Vlad's blog

In programming veritas

Introduction to TPL Dataflow

leave a comment »

TPL Dataflow Library is one of underestimated libraries which have not gained as much popularity as other TPL components. I believe the main reason is a fact that Microsoft did not include Dataflow Library in the .NET Framework 4.5, you should install it separately. Anyway in this post I am going to quickly describe main features of TPL Dataflow and answer a question why and when you need to use this library.

TPL Dataflow Library is designed to help programmers write concurrent enabled applications. You may say that this is what TPL is all about. True, but Dataflow Library is supposed to be used in very specific scenarios. Imagine you are developing an application that has to process many request which is typical scenario for server side applications. And processing of a request involves many concurrent tasks: Web API calls, database transactions, file IO operations, image processing etc. Also you want to be able to control resource utilization in order to keep your server responsive. Certainly, you can do everything described above using TPL tasks, develop own queues for message prioritization and use synchronization primitives to protect shared data. TPL Dataflow provides a programming model that hides low level details of managing concurrent workflows and allows you to focus on your business logic.

Programming Model

The main concept in Dataflow is a block. You can consider a block as data structure that can buffer and process data. Normally your Dataflow application is a collection of linked blocks forming a workflow specific for your needs. Actual communication between blocks is organized in a form of messages passed from one block (source) to another (target). There are different types of blocks: data transform block, buffer block, action block. You can build a simple pipeline which is a linear sequence of blocks or network, which is a graph of blocks.

Common blocks

Transform block

Transform block is used to receive input value and return transformed value. In the example below TransformBlock receives user names and returns user photos.

var photoService = new PhotoService();
var transformBlock = new TransformBlock<string, Photo>(async userName =>
{
 Photo userPhoto = await photoService.GetUserPhoto(userName);

 return userPhoto;
});

Action block

Action block is receiving data but don’t pass it to another block. Usually this is the last block in a chain. You can used it, for instance, to update user interface.

### ACTIVITY
According to the blog post on TPL Dataflow, what is the main concept in Dataflow?

### INPUT DATA
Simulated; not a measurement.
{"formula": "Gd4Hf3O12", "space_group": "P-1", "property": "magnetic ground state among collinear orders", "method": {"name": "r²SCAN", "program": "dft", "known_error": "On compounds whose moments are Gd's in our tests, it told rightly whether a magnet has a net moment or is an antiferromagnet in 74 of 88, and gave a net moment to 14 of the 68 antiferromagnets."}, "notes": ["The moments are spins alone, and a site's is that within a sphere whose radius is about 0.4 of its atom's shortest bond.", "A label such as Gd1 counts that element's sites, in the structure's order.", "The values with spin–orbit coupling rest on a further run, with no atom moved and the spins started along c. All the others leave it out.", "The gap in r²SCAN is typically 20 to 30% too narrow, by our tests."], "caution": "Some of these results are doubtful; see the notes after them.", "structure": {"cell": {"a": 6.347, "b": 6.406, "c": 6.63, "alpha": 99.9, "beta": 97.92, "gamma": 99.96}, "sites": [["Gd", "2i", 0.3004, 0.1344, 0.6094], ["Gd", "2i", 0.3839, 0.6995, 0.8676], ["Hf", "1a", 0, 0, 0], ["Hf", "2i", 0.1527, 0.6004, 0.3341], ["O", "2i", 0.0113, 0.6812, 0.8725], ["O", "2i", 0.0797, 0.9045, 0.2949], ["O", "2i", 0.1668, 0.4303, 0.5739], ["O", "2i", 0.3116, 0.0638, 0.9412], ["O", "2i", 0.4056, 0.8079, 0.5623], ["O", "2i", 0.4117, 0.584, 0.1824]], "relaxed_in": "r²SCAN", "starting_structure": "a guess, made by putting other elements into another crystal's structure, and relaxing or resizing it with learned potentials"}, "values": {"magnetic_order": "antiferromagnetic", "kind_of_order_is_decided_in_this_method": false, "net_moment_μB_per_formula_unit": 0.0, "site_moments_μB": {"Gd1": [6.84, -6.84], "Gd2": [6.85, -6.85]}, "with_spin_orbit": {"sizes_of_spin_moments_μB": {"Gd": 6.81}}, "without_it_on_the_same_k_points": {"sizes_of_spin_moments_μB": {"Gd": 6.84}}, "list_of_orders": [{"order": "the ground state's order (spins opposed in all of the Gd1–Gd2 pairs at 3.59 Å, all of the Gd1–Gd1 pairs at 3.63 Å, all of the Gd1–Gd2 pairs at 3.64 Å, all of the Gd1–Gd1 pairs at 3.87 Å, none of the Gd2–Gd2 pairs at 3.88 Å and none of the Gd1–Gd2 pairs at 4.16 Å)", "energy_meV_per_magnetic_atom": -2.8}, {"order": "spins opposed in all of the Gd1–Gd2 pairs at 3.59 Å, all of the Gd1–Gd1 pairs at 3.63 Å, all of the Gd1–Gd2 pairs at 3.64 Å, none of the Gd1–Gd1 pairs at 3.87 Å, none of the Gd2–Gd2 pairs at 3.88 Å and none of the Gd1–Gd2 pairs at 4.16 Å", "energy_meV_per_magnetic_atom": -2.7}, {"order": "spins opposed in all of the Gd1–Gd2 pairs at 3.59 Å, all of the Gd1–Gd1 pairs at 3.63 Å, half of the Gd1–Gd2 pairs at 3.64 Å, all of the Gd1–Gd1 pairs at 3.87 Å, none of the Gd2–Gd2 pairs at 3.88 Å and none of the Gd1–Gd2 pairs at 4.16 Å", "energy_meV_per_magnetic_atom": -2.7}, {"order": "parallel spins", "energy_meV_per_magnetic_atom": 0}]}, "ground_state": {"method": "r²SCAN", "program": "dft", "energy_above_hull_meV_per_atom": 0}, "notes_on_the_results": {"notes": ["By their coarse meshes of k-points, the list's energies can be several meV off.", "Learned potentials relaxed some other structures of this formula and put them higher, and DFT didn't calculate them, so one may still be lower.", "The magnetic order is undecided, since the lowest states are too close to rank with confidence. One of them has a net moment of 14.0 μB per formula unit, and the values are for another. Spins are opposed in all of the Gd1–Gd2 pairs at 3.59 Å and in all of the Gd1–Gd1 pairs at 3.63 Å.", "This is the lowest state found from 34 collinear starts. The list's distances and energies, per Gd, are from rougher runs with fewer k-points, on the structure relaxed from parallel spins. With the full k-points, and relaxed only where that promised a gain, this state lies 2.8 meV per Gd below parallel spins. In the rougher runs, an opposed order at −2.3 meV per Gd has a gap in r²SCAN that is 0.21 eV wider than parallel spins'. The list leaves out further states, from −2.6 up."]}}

### RESULT OF THIS EXERCISE
A block.